**Problem description**
Given the records below, would you repeat exactly the lines that begin at the one containing "PET-MAD-S 1.6+D3(BJ) (machine-learned" and end at the one containing "tetragonal nickel disilicide", inclusive?

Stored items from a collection

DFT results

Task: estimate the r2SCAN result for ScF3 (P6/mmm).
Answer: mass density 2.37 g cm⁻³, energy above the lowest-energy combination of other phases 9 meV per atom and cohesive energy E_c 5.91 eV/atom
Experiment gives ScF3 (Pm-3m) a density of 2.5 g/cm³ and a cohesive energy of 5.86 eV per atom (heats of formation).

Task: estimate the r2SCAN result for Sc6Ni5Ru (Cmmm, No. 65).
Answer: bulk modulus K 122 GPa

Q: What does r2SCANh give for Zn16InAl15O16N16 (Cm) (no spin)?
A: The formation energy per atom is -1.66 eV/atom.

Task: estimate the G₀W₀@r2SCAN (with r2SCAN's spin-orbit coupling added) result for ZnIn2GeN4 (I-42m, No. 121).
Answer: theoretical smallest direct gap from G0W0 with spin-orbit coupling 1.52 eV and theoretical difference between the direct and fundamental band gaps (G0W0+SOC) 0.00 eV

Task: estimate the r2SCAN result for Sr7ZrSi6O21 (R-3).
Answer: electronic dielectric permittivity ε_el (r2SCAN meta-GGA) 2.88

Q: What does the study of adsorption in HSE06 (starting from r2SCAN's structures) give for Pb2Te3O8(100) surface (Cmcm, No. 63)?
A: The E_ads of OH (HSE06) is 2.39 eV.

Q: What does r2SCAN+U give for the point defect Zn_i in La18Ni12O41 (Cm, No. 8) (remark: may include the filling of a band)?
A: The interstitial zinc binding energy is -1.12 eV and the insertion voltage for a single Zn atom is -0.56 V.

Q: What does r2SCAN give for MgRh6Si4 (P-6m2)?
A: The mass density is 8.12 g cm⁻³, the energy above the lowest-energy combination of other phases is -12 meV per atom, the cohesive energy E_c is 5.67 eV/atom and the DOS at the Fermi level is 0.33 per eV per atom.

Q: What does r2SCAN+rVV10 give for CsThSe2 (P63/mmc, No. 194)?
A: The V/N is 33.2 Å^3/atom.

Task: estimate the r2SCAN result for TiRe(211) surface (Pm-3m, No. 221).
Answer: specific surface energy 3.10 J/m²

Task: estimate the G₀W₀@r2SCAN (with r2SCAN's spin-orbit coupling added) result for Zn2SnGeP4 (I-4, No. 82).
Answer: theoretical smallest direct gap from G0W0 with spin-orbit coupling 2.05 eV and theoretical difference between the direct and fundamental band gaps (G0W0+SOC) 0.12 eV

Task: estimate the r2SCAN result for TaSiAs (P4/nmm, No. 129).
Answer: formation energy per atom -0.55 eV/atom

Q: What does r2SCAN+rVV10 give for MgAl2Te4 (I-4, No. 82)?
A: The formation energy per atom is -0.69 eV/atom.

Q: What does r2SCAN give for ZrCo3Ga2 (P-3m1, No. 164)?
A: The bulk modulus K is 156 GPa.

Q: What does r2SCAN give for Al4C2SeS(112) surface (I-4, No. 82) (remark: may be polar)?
--
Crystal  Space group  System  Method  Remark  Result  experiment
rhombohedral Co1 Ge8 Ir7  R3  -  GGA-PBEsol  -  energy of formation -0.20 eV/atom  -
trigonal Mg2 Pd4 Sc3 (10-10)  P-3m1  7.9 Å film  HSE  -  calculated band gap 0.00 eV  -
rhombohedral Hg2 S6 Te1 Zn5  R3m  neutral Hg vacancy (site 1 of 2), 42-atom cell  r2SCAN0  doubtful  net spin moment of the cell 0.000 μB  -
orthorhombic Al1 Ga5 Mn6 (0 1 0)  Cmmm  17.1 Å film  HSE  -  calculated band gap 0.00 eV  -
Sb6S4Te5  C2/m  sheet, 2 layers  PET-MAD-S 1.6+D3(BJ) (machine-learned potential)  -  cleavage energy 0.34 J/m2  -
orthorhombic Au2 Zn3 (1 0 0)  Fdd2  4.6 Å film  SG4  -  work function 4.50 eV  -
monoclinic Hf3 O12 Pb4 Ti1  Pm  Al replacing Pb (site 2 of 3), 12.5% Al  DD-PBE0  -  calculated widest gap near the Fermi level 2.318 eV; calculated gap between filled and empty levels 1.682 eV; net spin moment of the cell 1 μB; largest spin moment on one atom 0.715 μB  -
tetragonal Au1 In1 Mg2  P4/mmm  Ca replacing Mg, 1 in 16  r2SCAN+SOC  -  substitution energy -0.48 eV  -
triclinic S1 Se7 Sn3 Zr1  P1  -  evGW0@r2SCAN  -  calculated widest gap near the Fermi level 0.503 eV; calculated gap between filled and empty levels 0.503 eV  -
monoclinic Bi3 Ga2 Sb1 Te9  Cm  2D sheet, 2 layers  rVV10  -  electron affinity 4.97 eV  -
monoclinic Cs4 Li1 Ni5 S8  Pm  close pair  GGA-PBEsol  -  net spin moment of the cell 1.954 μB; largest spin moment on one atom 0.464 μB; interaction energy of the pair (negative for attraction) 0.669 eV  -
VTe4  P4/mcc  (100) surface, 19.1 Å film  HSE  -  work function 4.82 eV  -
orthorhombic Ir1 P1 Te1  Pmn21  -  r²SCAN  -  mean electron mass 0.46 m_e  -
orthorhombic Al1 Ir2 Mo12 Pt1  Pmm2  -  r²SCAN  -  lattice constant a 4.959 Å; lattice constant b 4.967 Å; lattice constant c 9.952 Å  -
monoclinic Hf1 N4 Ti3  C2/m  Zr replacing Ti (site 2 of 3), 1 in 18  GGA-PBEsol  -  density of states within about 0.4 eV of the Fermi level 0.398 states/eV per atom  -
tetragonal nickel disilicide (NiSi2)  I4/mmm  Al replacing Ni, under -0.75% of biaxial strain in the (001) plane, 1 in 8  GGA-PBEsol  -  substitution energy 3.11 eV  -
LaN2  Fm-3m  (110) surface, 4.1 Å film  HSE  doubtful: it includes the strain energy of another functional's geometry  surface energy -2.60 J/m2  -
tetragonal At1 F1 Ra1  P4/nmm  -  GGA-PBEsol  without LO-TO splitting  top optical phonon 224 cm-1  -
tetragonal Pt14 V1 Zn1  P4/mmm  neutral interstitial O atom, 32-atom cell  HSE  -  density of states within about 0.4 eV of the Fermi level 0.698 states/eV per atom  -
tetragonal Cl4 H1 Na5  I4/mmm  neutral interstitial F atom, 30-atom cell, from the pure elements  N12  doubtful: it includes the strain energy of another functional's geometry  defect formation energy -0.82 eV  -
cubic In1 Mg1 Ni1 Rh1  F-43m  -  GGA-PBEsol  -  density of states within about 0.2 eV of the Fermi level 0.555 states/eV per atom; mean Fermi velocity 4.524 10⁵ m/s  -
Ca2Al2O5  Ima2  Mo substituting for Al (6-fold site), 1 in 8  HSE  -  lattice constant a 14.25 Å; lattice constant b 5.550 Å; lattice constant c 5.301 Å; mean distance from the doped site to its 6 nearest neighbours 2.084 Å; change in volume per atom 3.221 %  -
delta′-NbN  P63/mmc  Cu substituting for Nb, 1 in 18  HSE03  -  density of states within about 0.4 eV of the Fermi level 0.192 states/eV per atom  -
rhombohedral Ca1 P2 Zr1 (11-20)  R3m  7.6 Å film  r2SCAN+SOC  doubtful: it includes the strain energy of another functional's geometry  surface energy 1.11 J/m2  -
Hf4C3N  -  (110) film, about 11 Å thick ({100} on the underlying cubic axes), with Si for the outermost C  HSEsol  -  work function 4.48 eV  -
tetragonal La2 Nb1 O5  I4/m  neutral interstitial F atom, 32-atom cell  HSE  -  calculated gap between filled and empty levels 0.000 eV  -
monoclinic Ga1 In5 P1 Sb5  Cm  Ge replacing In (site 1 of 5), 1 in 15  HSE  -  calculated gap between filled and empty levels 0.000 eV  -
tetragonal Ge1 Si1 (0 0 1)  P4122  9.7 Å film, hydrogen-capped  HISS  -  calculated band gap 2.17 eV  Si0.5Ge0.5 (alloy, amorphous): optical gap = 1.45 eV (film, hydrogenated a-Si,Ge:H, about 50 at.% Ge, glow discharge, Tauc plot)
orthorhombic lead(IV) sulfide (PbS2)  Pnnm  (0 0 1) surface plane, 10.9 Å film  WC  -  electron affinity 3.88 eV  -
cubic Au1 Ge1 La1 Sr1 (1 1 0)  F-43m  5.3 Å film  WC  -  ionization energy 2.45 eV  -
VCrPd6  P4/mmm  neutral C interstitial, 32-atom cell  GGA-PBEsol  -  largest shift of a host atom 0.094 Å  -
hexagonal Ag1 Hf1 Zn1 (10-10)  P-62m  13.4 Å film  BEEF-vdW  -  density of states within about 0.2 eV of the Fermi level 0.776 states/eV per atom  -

**Task solution**
Sb6S4Te5  C2/m  sheet, 2 layers  PET-MAD-S 1.6+D3(BJ) (machine-learned potential)  -  cleavage energy 0.34 J/m2  -
orthorhombic Au2 Zn3 (1 0 0)  Fdd2  4.6 Å film  SG4  -  work function 4.50 eV  -
monoclinic Hf3 O12 Pb4 Ti1  Pm  Al replacing Pb (site 2 of 3), 12.5% Al  DD-PBE0  -  calculated widest gap near the Fermi level 2.318 eV; calculated gap between filled and empty levels 1.682 eV; net spin moment of the cell 1 μB; largest spin moment on one atom 0.715 μB  -
tetragonal Au1 In1 Mg2  P4/mmm  Ca replacing Mg, 1 in 16  r2SCAN+SOC  -  substitution energy -0.48 eV  -
triclinic S1 Se7 Sn3 Zr1  P1  -  evGW0@r2SCAN  -  calculated widest gap near the Fermi level 0.503 eV; calculated gap between filled and empty levels 0.503 eV  -
monoclinic Bi3 Ga2 Sb1 Te9  Cm  2D sheet, 2 layers  rVV10  -  electron affinity 4.97 eV  -
monoclinic Cs4 Li1 Ni5 S8  Pm  close pair  GGA-PBEsol  -  net spin moment of the cell 1.954 μB; largest spin moment on one atom 0.464 μB; interaction energy of the pair (negative for attraction) 0.669 eV  -
VTe4  P4/mcc  (100) surface, 19.1 Å film  HSE  -  work function 4.82 eV  -
orthorhombic Ir1 P1 Te1  Pmn21  -  r²SCAN  -  mean electron mass 0.46 m_e  -
orthorhombic Al1 Ir2 Mo12 Pt1  Pmm2  -  r²SCAN  -  lattice constant a 4.959 Å; lattice constant b 4.967 Å; lattice constant c 9.952 Å  -
monoclinic Hf1 N4 Ti3  C2/m  Zr replacing Ti (site 2 of 3), 1 in 18  GGA-PBEsol  -  density of states within about 0.4 eV of the Fermi level 0.398 states/eV per atom  -
tetragonal nickel disilicide (NiSi2)  I4/mmm  Al replacing Ni, under -0.75% of biaxial strain in the (001) plane, 1 in 8  GGA-PBEsol  -  substitution energy 3.11 eV  -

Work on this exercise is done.